Pakistan’s increasing missile capability fueled India’s missile development program. In the past 20 years, India has developed missiles capable of striking just about anywhere in Pakistan. Today, India is thought to be working with Russia to develop cruise missiles, another type of deadly long-range strategic weapon.

A bit further to the east, Iran has been within range of Saudi Arabian and Israeli missiles since before 1990. But now, to protect itself, Iran has developed the capability to deliver missiles into downtown Riyadh or Tel Aviv, thanks in no small part to technology it acquired from North Korea.

Currently, both India and North Korea are developing submarine-launched missiles, which would enable the two countries to hide their missiles for retaliatory strikes if they were attacked.

Another concern: missiles falling into the hands of terrorists or militia groups. The reason for serious concern was demonstrated in November 2017, when a ballistic missile fired by Houthi rebels from Yemen reached Riyadh. The Houthis are a Shiite militia that seized control of large parts of Yemen in 2015. They’re backed by Iran and Hezbollah, the militant Lebanese group.

The Houthis have been accused by the Arab League of firing dozens of missiles into Saudi Arabia since the kingdom launched an offensive against the rebels in 2015.

How to Control the Spread of Missile Technology

Thirty-one countries, including the United States and its allies, currently possess ballistic missiles. Of those, only nine (China, France, India, Israel, North Korea, Pakistan, Russia, the United Kingdom and the United States) of the 31 are known or suspected of possessing nuclear weapons. These nine states and Iran have produced or flight-tested missiles with ranges exceeding 1,000 kilometers, or just over 620 miles. China and Russia are the only two states that are not U.S. allies that have a proven the capability to launch ballistic missiles from their territories that can strike the continental United States.

Controlling the proliferation of missile technology around the world is rather like trying to scoop up droplets of spilled liquid mercury. You may think you’ve corralled it all, but then one small bead breaks off and escapes in another direction, divides again and contaminates a much larger area.

“Soviet – later North Korean – Scuds might be a sort of gateway drug to a missile program, but the big story is domestic proliferation,” said Jeffrey Lewis, director of the East Asia Nonproliferation Program at the Middlebury Institute of International Studies at Monterey.

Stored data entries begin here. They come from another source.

* MnCo5Pt4 (space group P21/m): DFT (r2SCAN) total magnetic moment per atom 1.49 μB/atom
* Ga14O20S (space group P-1): hybrid DFT (HSE06) computed band gap in the presence of spin-orbit coupling 3.46 eV, ρ 5.80 g/cc, decomposition energy (negative if stable) 31 meV/atom
* trigonal Bi₃Zr₂Te₄ (space group P-3): r2SCAN+rVV10 ⟨γ⟩_Wulff 0.33 J m-2, fractional area of the dominant set of symmetry-equivalent faces on the Wulff polyhedron 53 %, equilibrium morphology flatness 2.86, elongation ratio of the Wulff shape 1, sphericity (Wulff construction) 0.78, ΔE_f (5 nm particle) -0.538 eV atom⁻¹
* monoclinic Co₇AuAs₁₆O₄₈ (space group C2/m): r2SCAN+U incompressibility 164 GPa
* orthorhombic RhBO₃ (space group Pnma): DFT (r2SCAN) atomic volume 9.3 Å3/atom
* Ga3AlN4 (space group P21/m): HSEsol ΔE_f -0.76 eV atom⁻¹
* Y8Bi7Te9 (space group P-4m2): r2SCAN+rVV10 incompressibility 63 GPa
* Ni16GaSi31 (space group R3m): DFT (r2SCAN) ΔE_f -0.30 eV atom⁻¹
* hexagonal OsZn₂ (space group P6₃/mmc): DFT (r2SCAN) atomic volume 14.0 Å3/atom
* BaMn4O8 (space group I4/m): DFT (r2SCAN) atomic volume 10.9 Å3/atom
* tetragonal Mg₁₅ZnS₁₆ (space group P-42m): r2SCAN, without spin-orbit coupling, over all directions electron band mass 0.28 m₀
* tetragonal Ba₂NiIrO₆ (space group I4/mmm): r2SCAN+U total magnetic moment per atom 0.00 μB/atom
* tetragonal RhCu₃H (space group P4/mmm): DFT (r2SCAN) total magnetic moment per atom 0.00 μB/atom
* orthorhombic VSeS (space group Imma): DFT-PBEsol total magnetic moment per atom 0.06 μB/atom
* W4(N2)(N3Br)(N3)22 (space group P1): HSE06+D3 computed E_g 2.57 eV
* tetragonal Tl₄Sr₈InNb₁₀ReO₄₀ (space group P4/m): DFT (r2SCAN) ρ 5.99 g/cc, decomposition energy (negative if stable) 32 meV/atom, cohesion energy 6.07 eV atom⁻¹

DFT results

We ran r2SCAN+rVV10 on a P6₃/mmc Ta₂AlC(0001)/F4̄3m BAs(110) junction and found that its closest atomic contact across the interface is 2.26 Å and its interfacial dipole shift is 0.331 eV.
We ran r2SCAN+rVV10 with HSE06 band edges on Fm3̄m MgO(100) contacted by Pm3̄m MgAg(100) (remark: this method failed a lab check: a barrier's change between two metals on one substrate) and found that its ΦBn is 3.54 eV and its ΦBp is 3.15 eV.
We ran r2SCAN+rVV10 on a F4̄3m CdSe(110)/Imma Zn₂SnO₄(010) [spinel (110)] junction and found that its ideal work of separation is 1.24 J m-2, its closest atomic contact across the interface is 2.25 Å and its interfacial dipole shift is 0.252 eV.
When ZrC (Fm-3m) is measured, the shear modulus is 178 GPa (B1, 300 K) and the Young's modulus is 402 GPa (nanoindentation). We ran DFT-r2SCAN on rock-salt ZrC [Fm-3m] and found that its modulus of rigidity is 172 GPa and its Young's modulus E is 413 GPa.
In the lab, the interface of AlN with GaN shows a conduction band offset of 1.75 eV (in size, approximate value). In the lab, the interface of GaN with AlN shows a valence band offset of 0.57 eV (in size, XPS). When P6₃mc AlN(101̄0) on top of P6₃mc GaN(101̄0) is calculated with r2SCAN+rVV10 with HSE06 band edges, the valence band offset ΔEv (positive if lower in GaN) is -0.850 eV and the conduction band offset ΔEc (positive if lower in GaN) is 1.59 eV.
We ran r2SCAN+rVV10 on Hf-ended SrHfO₃(101) covered by Ni(001) (remark: this method failed a lab check: a work of adhesion's change between two substrates) and found that its ideal work of separation is 2.12 J m-2, its adhesion energy Wad (capped at twice the metal's surface energy) is 2.12 J m-2 and its Young's contact angle is 106 degrees.
We ran r2SCAN+rVV10 on a Fm3̄m ScS(100)/Fm3̄m YP(100) junction and found that its ideal work of separation is 0.742 J m-2, its closest atomic contact across the interface is 2.94 Å and its junction contact potential is -1.24 eV.
When P63mc BeO(10-10) on C2/m Al2O3(100) is calculated with r2SCAN+rVV10, the ideal work of separation is 0.510 J m-2, the closest atomic contact across the interface is 2.14 Å and the interfacial dipole shift is -0.416 eV.
We ran HSE06 with r2SCAN's spin-orbit shift on monolayer MoSSe stacked on monolayer Mo₀.₂₅W₀.₇₅Se₂ and found that its calculated Eg(Mo₀.₂₅W₀.₇₅Se₂) is 1.74 eV and its calculated Eg(MoSSe) is 1.94 eV.
When a TiSi₂ contact on BAs(001) is calculated with DFT-r2SCAN, the interface energy is 1.25 J m-2.
We ran r2SCAN+rVV10 on a F4̄3m InAs(110)/R3̄m SrCN₂(112̄0) junction and found that its ideal work of separation is 0.772 J m-2, its closest atomic contact across the interface is 2.28 Å and its interfacial dipole shift is 1.79 eV.
We ran r2SCAN+rVV10 on a P4̄3m Cu₃NbSe₄(110)/I4̄2d CuBSe₂(101) junction and found that its ideal work of separation is 0.753 J m-2, its closest atomic contact across the interface is 2.24 Å and its interfacial dipole shift is -0.325 eV.
When a Fm3̄m KCl(100)/P6₃/m Ba₄Ta₂O₉(101̄2) junction is calculated with r2SCAN+rVV10, the ideal work of separation is 0.551 J m-2, the closest atomic contact across the interface is 2.48 Å and the interfacial dipole shift is -0.0527 eV.
When the junction between InGaAs (In content 37.5%) and InGaP (In content 81.25%) (substrate: In₀.₃₇₅Ga₀.₆₂₅As(001)) is calculated with HSE06 with spin–orbit coupling, the conduction band offset ΔEc (positive if lower in In₀.₃₇₅Ga₀.₆₂₅As) is 0.321 eV, the valence band offset ΔEv (positive if lower in In₀.₈₁₂₅Ga₀.₁₈₇₅P) is 0.441 eV, the calculated Eg(In₀.₃₇₅Ga₀.₆₂₅As) is 0.743 eV and the calculated Eg(In₀.₈₁₂₅Ga₀.₁₈₇₅P) is 1.51 eV.
We ran DFT-r2SCAN on Co₂YSi₂ [I4/mmm] and found that its formation energy is -0.8 eV per atom.
We ran r2SCAN+rVV10 on a Fm3̄m CaF₂(110)/P4̄3m Cu₃NbS₄(110) junction and found that its closest atomic contact across the interface is 1.96 Å.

It’s nearly impossible to stop the spread of missile technology, particularly when it comes to smaller parts like guidance systems and engines. Consider that a single, tiny thumb drive can hold innumerable important missile secrets. It’s also almost impossible to stop the spread of human expertise in the construction of missiles.

The growing threat of the proliferation and sharing of missile technology has prompted the Missile Technology Control Regime, a group of 35 nations (including the United States, Russia and India, but not Pakistan, Iran or North Korea) to call for enhanced efforts to limit the spread of missile technology.

In a recent statement, the organization highlighted the “critical importance” of its work for addressing the rapid changes in how weapons are developed and transferred.

But some analysts are skeptical that it is possible to stop missile transfers. “The prospects for controlling proliferation of missiles are fading rapidly as the technology to build them becomes more prosaic,” Dr. Lewis said.

But one thing’s for sure: Bolton’s selection by Trump as National Security Advisor will do nothing to calm down the international missile development race.